Work request
In the text on formatting JSON strings with a namespace, find every variable that is assigned the result of a json.loads call, and list the variable names in order of appearance.

According to your example:

import json

a = 'greet'
name = 'John'
weight = 80
height = 190
age = 23
# 1.
namespace = {'name': name, 'age': age, 'weight': weight, 'height': height}

json_dict_all_keys = json.loads('{"greet" : "Hello! {name}, {age} years old, {height}cm, {weight}kg. How are you?"}')
json_dict_some_keys = json.loads('{"greet" : "Hello! {name}, {weight}kg. How are you?"}') 
json_dict_mixed_keys = json.loads('{"greet" : "Hello! {name}, {other} years old, {key}cm, {weight}kg. How are you?"}')
json_dict_none_of_keys = json.loads('{"greet" : "Hello! {some}, {other} years old, {key}cm, {here}kg. How are you?"}')

if a in json_dict:
    # 2.
    print(json_dict_all_keys[a].format(**namespace))  # Hello! John, 23 years old, 190cm, 80kg. How are you?
    print(json_dict_some_keys[a].format(**namespace))  # Hello! John, 80kg. How are you?
    print(json_dict_mixed_keys[a].format(**namespace))  # Raising KeyError!
    print(json_dict_none_of_keys[a].format(**namespace))  # Raising KeyError too!

As you can see, there is no requirement to use all of "keys" from namespace. But be careful - when in string you want to format appears "key" that is not included in namespace KeyError will occur.

Source information
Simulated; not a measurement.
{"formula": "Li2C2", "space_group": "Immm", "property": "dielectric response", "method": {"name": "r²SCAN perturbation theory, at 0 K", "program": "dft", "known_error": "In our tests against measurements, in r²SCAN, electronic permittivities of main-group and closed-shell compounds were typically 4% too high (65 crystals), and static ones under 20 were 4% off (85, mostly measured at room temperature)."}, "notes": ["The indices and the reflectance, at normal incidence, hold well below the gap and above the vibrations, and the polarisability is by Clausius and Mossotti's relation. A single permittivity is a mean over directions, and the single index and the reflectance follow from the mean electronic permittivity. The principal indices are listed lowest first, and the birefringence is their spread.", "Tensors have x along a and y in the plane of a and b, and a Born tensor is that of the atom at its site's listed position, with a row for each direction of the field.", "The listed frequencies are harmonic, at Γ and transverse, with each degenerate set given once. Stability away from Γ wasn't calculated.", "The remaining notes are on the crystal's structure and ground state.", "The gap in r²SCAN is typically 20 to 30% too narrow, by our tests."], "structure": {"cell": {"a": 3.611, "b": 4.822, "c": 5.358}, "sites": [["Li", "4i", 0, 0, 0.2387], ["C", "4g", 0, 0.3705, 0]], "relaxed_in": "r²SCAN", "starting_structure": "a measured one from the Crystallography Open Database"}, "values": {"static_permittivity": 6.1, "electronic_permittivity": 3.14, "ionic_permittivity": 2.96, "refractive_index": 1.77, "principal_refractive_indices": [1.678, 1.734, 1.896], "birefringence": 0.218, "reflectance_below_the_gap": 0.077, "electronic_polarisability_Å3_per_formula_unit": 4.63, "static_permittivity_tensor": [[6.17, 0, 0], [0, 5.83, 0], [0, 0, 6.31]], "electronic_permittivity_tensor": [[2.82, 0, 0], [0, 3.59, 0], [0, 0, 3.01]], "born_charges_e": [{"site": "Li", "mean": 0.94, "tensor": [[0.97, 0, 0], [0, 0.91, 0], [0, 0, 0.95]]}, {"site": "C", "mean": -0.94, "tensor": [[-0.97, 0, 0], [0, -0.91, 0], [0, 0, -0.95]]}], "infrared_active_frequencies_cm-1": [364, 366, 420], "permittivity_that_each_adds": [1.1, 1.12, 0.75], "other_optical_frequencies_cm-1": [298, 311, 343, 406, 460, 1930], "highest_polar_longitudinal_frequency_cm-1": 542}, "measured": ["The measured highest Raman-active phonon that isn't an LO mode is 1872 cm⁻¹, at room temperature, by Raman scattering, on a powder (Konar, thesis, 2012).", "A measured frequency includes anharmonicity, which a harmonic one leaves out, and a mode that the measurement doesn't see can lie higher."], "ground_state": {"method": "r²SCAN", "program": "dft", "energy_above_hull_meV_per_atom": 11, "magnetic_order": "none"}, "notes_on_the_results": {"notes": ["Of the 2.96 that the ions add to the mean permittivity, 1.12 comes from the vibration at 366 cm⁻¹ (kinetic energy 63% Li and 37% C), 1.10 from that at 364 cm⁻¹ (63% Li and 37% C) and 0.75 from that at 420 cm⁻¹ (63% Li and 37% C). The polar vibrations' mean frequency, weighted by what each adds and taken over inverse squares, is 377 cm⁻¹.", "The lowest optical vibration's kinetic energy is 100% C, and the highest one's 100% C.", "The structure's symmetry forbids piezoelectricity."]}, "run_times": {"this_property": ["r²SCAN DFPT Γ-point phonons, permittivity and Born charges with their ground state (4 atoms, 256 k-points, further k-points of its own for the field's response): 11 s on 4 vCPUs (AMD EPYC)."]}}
---
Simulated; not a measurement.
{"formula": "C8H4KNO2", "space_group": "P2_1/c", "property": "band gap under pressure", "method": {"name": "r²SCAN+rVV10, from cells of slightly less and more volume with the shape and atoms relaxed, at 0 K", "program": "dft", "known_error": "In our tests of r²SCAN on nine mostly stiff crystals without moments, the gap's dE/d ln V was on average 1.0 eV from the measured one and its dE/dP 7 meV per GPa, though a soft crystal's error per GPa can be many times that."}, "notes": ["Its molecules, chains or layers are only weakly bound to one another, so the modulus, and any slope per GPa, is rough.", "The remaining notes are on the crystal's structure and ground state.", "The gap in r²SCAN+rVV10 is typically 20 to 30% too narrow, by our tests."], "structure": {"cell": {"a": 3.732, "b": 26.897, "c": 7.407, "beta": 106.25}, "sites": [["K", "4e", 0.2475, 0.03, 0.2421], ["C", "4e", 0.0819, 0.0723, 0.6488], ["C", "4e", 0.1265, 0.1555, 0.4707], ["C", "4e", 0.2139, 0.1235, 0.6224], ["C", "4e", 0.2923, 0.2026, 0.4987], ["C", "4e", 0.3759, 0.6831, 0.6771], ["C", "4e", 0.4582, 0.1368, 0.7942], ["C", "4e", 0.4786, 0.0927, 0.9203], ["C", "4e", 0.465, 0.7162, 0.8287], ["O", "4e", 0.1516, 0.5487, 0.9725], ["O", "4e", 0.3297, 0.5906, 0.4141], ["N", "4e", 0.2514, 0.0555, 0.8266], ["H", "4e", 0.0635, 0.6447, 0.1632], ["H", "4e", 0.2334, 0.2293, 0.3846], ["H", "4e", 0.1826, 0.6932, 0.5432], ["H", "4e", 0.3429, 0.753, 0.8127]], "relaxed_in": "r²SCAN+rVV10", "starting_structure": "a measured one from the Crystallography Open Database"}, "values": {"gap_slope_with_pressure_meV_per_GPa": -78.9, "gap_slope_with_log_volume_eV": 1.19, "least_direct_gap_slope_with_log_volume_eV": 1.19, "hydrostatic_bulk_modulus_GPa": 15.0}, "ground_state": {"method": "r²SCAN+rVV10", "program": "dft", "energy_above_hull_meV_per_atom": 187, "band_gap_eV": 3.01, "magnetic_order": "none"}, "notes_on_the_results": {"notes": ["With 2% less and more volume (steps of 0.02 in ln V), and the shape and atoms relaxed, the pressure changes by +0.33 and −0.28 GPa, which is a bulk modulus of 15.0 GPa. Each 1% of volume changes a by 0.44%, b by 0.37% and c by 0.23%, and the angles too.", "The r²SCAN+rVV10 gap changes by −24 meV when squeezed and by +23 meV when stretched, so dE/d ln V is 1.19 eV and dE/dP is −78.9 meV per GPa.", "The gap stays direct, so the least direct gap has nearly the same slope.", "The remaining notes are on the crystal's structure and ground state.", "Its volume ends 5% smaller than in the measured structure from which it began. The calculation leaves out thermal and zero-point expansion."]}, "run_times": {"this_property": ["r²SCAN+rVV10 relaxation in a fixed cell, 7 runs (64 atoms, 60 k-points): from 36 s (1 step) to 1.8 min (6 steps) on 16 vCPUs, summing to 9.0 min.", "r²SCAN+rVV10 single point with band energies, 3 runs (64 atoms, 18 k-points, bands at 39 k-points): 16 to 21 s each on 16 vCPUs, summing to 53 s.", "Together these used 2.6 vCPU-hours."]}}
---
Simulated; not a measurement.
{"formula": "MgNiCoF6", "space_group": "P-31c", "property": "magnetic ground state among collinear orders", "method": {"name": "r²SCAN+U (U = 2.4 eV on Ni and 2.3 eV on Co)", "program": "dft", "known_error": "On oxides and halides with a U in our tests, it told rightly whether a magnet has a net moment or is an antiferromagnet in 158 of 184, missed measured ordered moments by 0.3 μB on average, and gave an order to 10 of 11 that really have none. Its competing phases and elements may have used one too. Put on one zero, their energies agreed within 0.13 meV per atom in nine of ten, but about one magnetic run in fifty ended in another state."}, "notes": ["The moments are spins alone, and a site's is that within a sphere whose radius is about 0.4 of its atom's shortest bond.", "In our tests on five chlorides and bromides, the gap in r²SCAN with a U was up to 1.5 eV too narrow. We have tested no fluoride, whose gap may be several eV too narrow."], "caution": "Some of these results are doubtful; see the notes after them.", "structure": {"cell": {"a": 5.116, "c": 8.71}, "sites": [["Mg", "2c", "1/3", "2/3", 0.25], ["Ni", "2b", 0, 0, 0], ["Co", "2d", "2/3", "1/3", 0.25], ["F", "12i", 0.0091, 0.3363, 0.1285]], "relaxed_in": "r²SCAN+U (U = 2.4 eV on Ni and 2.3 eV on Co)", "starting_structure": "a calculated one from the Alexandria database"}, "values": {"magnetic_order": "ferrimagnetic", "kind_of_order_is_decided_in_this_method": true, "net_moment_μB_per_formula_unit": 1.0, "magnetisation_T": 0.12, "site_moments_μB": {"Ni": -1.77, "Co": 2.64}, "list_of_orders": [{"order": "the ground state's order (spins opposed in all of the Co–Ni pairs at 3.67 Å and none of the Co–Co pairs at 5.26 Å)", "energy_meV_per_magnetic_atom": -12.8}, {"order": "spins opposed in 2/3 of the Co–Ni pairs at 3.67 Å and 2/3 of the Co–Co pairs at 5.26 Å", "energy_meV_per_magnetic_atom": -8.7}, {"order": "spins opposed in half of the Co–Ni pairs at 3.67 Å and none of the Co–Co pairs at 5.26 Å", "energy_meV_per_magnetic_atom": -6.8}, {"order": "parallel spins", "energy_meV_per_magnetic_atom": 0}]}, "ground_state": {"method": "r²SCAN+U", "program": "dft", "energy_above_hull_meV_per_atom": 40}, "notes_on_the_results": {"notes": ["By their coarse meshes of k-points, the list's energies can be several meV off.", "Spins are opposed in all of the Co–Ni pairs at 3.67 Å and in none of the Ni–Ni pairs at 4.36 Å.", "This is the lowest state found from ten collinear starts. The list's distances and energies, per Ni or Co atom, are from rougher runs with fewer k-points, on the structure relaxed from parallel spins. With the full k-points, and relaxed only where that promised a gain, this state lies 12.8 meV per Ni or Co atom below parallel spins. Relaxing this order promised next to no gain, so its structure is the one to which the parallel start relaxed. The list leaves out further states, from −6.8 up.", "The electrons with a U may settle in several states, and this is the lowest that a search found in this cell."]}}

Response
- json_dict_all_keys
- json_dict_some_keys
- json_dict_mixed_keys
- json_dict_none_of_keys